To some, the trend foretold the creation of a new space in Lebanon for artistic expression, transnational debate, even friendships across enemy lines. Optimistic reports on the phenomenon cropped up on the British Broadcasting Corporation (BBC) and the Cable News Network (CNN), as well as in the pages of Wired magazine and The Washington Post.
But two months later, directories of Lebanese blogs like those available on "Open Lebanon" read like a graveyard of once-lively sites. "Cafe Younes" stopped posting on August 18, "Beirut Update" on August 23. Scrolling down through "Siege of Lebanon," "Peace Blogger," "Live from Beirut," "Lebanon Updates" and "Bliss Street Journal," it is clear that by the second week of September, the postings had trickled to a halt.
The sudden change left a lingering question: What became of Lebanon's war blogs?
To be sure, a few of the sites that gained fame during the war are still active.
As Mustapha Hamoui, the author of "Beirut Spring," explains: "My blog did not start as the result of the war, and it didn't stop after it ended - it just gained more readers."
Some of those who did just begin blogging this summer plan to continue. In a post on October 1 on "Beirut Live," one of the sites born of the bombardment, journalist Ramsay Short (a former editor at The Daily Star and the editor-in-chief of Time Out Beirut) wrote: "Despite the fact that Lebanon has become a page 10 story or later in most broadsheets in recent weeks, 'Beirut Live' and other sites still have a purpose."
But content, by all accounts, is now harder to come by - and so are readers. During the war, Short recalls, Beirut Live received upward of 1,000 hits a day. When Mazen Kerbaj, another wartime blogger, discovered that his name had gone from turning up 1,000 hits on the search site Google to over 150,000 mid-way through the war, he added a tracker to his blog. In the subsequent two weeks, it recorded 158,000 hits. At the same time, Samer Karam, author of "Blogging Beirut," says his site was receiving a whopping 400,000 hits a day.
Traffic has slowed considerably since then. By the beginning of October, Kerbaj says his site dwindled down to 200 hits a day. To the remaining faithful, he adds: "We're finally alone."
Karam says that "Blogging Beirut," too, has seen its hits-per-day fall to 10 percent of the wartime high.
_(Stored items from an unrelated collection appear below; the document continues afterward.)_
At the transition-state theory on r2SCAN+rVV10 (no better than guessing on published processes) level, the initial uptake of Mo(CO)6 after the inhibitor bis(dimethylamino)dimethylsilane (100 Pa; a layer with a one-molecule gap in each cell wherever it stays) on clean W(110) vs. a-Si3N4, σ(NH2) = 4.3 nm⁻², σ(NH) = 4.3 nm⁻² (p_precursor = 10 Pa) (remark: this method missed its lab check on sticking probabilities; first steps on ideal surfaces, not a film's selectivity; one patch of a glass that a learned potential made; the slab has a lower form; this approach missed its lab check on selectivity; uptake on W(110) may be too high) shows a log10 of the uptake rate on W(110) over that on Si3N4 (150 °C) of 11.8, a log10 of the uptake rate on W(110) over that on Si3N4 (250 °C) of 10.3 and a log10 of the uptake rate on W(110) over that on Si3N4 (350 °C) of 9.3.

- breaking of the Si-Ge bond in a cluster model of SiGe, SiH$_{2}$F-GeH$_{3}$, on reaction with OH⁻ in the aqueous phase, 1 M etchant, 3 more waters treated explicitly, associative channel: ωB97M-V/C-PCM//B3LYP-D4 (remark: this method missed its lab check) Gibbs free energy of association of the separated reactants into the reactant complex at 25 °C 44.5 kJ mol⁻¹, G(first intermediate, adduct) − G(separated reactants) at 25 °C -30.2 kJ mol⁻¹, Gibbs free energy of TS2 (Si–Ge bond cleavage) relative to the separated reactants at 25 °C -29.6 kJ mol⁻¹, Gibbs energy of the 2nd intermediate with respect to the infinitely separated reactants at 25 °C (bond ruptured, new group attached to the centre) -42.7 kJ mol⁻¹, free energy of the H-transfer transition state TS3 relative to the isolated reactants at 25 °C -36.8 kJ mol⁻¹, relative free energy of the product complex (PC) at 25 °C, with the sum of the isolated reactants set to zero -106.4 kJ mol⁻¹
- monoclinic HfO2 (P21/c), Au on Hf's site, net spin 1 μB at charge -2 and 0 μB at charge -3: r2SCAN meta-GGA (remark: it has rearranged away from the named sites; the carrier changes its orbital on the way; one vibration describes it poorly; such barriers missed their lab check, and real ones can be far lower) height of the crossing point above the initial-state minimum in the configuration coordinate diagram, electron capture at q = -2 0.03 eV, Marcus barrier for conduction-band electron capture by the -2 charge state 0.00 eV
- one Ga-for-Si substitution 3.2 Å deep in Mo$_{3}$Si(110) with Si termination: rev-vdW-DF2 height of the gallium atom over the uppermost atoms of the pristine surface -3.22 angstrom, deviation of the gallium atom from the regular lattice position 0.01 angstrom, closest gallium–molybdenum contact distance 2.67 angstrom, Ga Bader charge -0.23 e, greatest distance moved by a host atom 0.04 angstrom
- 180° ferroelectric domain wall parallel to (010) in the polar orthorhombic (Pca2_1) phase of ZrO$_{2}$, Pbca-like wall (tetragonal pattern reversed, polar layers in register), -1% biaxial strain across the polar axis: r2SCAN+rVV10 ⟨d(Zr)⟩ in the domain interior 2.151 angstrom, l$_{av}$(Zr), domain wall 2.149 angstrom, Zr mean bond length (moving domain wall, transition state) 2.139 angstrom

Simulation summary

We ran hybrid DFT (HSE06) on Lu₂O₂(SO₄) (space group C2/c) and found that its calculated electronic band gap is 7.27 eV.

When SrFe₂Ge₂ (space group I4/mmm) is calculated with DFT-PBE, the average volume per atom is 18.6 Å³ per atom.

We ran DFT (r2SCAN) on NaC4N3 (space group P-1) and found that its average volume per atom is 15.5 Å³ per atom.

We ran DFT-PBE on LaPt₂Si₂ (space group P4/nmm) (without spin polarization) and found that its formation energy is -1.12 eV atom⁻¹.

We ran DFT (r2SCAN) on Li7TlBi2Te (space group I4mm) and found that its theoretical density is 5.50 g/cc, its energy relative to the most stable decomposition products is 41 meV atom⁻¹ and its cohesive energy per atom is 2.49 eV atom⁻¹.

We ran DFT (r2SCAN) on Fe5Be2P (space group Fmmm) and found that its theoretical density is 6.53 g/cc, its energy relative to the most stable decomposition products is 45 meV atom⁻¹, its cohesive energy per atom is 4.46 eV atom⁻¹ and its total DOS at the Fermi energy is 0.42 per eV per atom.

We ran r²SCAN+rVV10 on Hg₆I₅Cl (space group P3m1) and found that its average volume per atom is 35.4 Å³ per atom.

When LiGaH₄ (space group C222₁) is calculated with hybrid DFT (HSE06), the calculated lowest direct bandgap is 6.61 eV.

We ran DFT-PBEsol on TiCoB (space group P-62m) and found that its average volume per atom is 10.0 Å³ per atom.

We ran r²SCAN+U on Ag₂MnPdF₆ (space group P2₁/c) and found that its net spin moment is 0.30 μB/atom.

When Gd₂CuO₄ (space group Cmce) is calculated with DFT (r2SCAN), the largest atomic magnetic moment is 6.84 μ_B, the μ_0M_s is 0.00 T and the ferromagnetic stabilization energy relative to the lowest competing magnetic order is -35 meV per magnetic atom.

When Cs₂CoO₃ (space group C2/m) is calculated with hybrid DFT (HSE06), the calculated lowest direct bandgap is 2.93 eV and the theoretical density is 4.60 g/cc.

When CaF₂·3H₂O (space group P1) is calculated with r²SCAN+D3, the net spin moment is 0.00 μB/atom.

When FeOsSi₂ (space group P4/mmm) is calculated with DFT (r2SCAN), the average volume per atom is 11.6 Å³ per atom.

When CaPd₃O₄ (space group Pm-3n) is calculated with DFT (r2SCAN), the average volume per atom is 11.9 Å³ per atom. When it is measured, the volume is 11.86 Å³/atom (diffraction).

We ran r²SCAN+U on LiFeCl₃ (space group Amm2) and found that its theoretical density is 2.71 g/cc and its energy relative to the most stable decomposition products is 25 meV atom⁻¹.

When Ca₄NiO₅ (space group R-3m) is calculated with DFT (r2SCAN), the formation energy is -2.77 eV atom⁻¹.

We ran r²SCAN+rVV10 on BaAl₂Te₄ (space group Cccm) and found that its calculated electronic band gap is 1.96 eV.

When Co₅Al₃O₁₂ (space group Pc) is calculated with DFT (r2SCAN), the calculated electronic band gap is 1.39 eV.

We ran DFT (r2SCAN) on L12 HfPt₃ and found that its formation energy is -1.15 eV atom⁻¹. Experiment gives HfPt3 (P63/mmc) a formation enthalpy of -513 kJ/mol, or -1.33 eV/atom (298 K).

We ran DFT-PBE on EuSiO3 (space group Pm-3m) and found that its shear modulus of elasticity is 123 GPa and its Young's modulus is 299 GPa.

We ran DFT (r2SCAN) on CaNiSn3 (space group I4mm) and found that its average volume per atom is 23.7 Å³ per atom.

When Er₂ZrS₅ (space group Pnma) is calculated with DFT (r2SCAN) (remark: 4f moments left out), the net spin moment is 0.00 μB/atom.

We ran hybrid DFT (HSE06) on CoO(OH) (space group R3m) and found that its calculated electronic band gap is 4.09 eV.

crystal	space group	case	functional	result
Ni$_{3}$Co$_{3}$Cu$_{2}$	P4mm, tetragonal	-	LAK	electronic DOS in a window of about ±0.2 eV centered on the Fermi energy 0.626 states/eV per atom; near-E$_{F}$ spin polarization -58.89 %; maximum spin magnetic moment on a single atom 1.983 μB
MoHgCsS$_{4}$	F-43m, cubic	-	r²SCAN	electronic DOS in a window of about ±0.2 eV centered on the Fermi energy 0.571 states/eV per atom
Sn$_{4}$Ta$_{3}$Zr$_{3}$	Amm2, orthorhombic	cell parameters taken from Zr$_{3}$Ta$_{3}$Pb$_{4}$	PBE	electronic DOS in a window of about ±0.2 eV centered on the Fermi energy 0.503 states/eV per atom
NbP (niobium monophosphide)	P6$_{3}$/mmc, hexagonal	-	PBE	electronic DOS in a window of about ±0.2 eV centered on the Fermi energy 0.666 states/eV per atom; mean magnitude of the group velocity on the Fermi surface 3.539 10⁵ m/s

Simulation summary

perovskite NaCoF3 by DFT-HSE06 (remark: not the ground state) => formation energy per atom -2.7 eV atom⁻¹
DFT results

Crystal, System, Theory, Result
gas-phase silylation reaction Al(CH₃)₂Cl + SiH₂Cl₂ → Al(SiHCl₂)(CH₃)Cl + CH₄, -, ωB97X-D3(BJ), interatomic distance R(Al-Si) of the newly created bond in the first product 2.43 Å; Al–Si Mayer bond order in the first product (new bond) 0.84; net atomic charge of Al in the first product by Hirshfeld partitioning 0.48 e; new H–C bond length in the second product 1.10 Å; Mayer bond order of the new H-C bond in the second product 1.00
gas-phase reaction Al(CH3CH(CH3)O)(CH3)2 + SiH(OSiH3)3 → Al(Si(OSiH3)3)(CH3CH(CH3)O)(CH3) + CH4, second reactant: a molecular model of a hydride; surface modeled: silica, ωB97X-D3(BJ), interatomic distance R(Al-Si) of the newly created bond in the first product 2.44 Å; Al–Si Mayer bond order in the first product (new bond) 0.85; net atomic charge of Al in the first product by Hirshfeld partitioning 0.48 e; new H–C bond length in the second product 1.10 Å; Mayer bond order of the new H-C bond in the second product 1.00
gaseous Al(SiH3)Cl2, -, PBE0-D3(BJ), distance from the central Al to the ligand Si atom 2.430 Å; distance from the central Al to the ligand Cl atom 2.090 Å; IAO net atomic charge on the central aluminum atom 0.82 e; Bader charge of the central Al atom 2.19 e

But neither is complaining.
"I think it's much better for my work" to have fewer readers, explains Kerblaj, who works as an artist and musician and has used his blog in part as a place to "pre-publish" his drawings.
"Before it was like: 'Hello this is your friend from Costa Rica. You should stop drinking alcohol, it's not good for you' ... it freaked me out. It wasn't the thing I wanted," he says.
There were other problems too, according to several bloggers. During the endless confinement of the siege, blogging was often a welcome antidote to boredom, dissatisfaction with mainstream media coverage and the sense of impotence that came from bearing witness to the suffering, without any way of allaying it. When the war ended, there was other work to be done.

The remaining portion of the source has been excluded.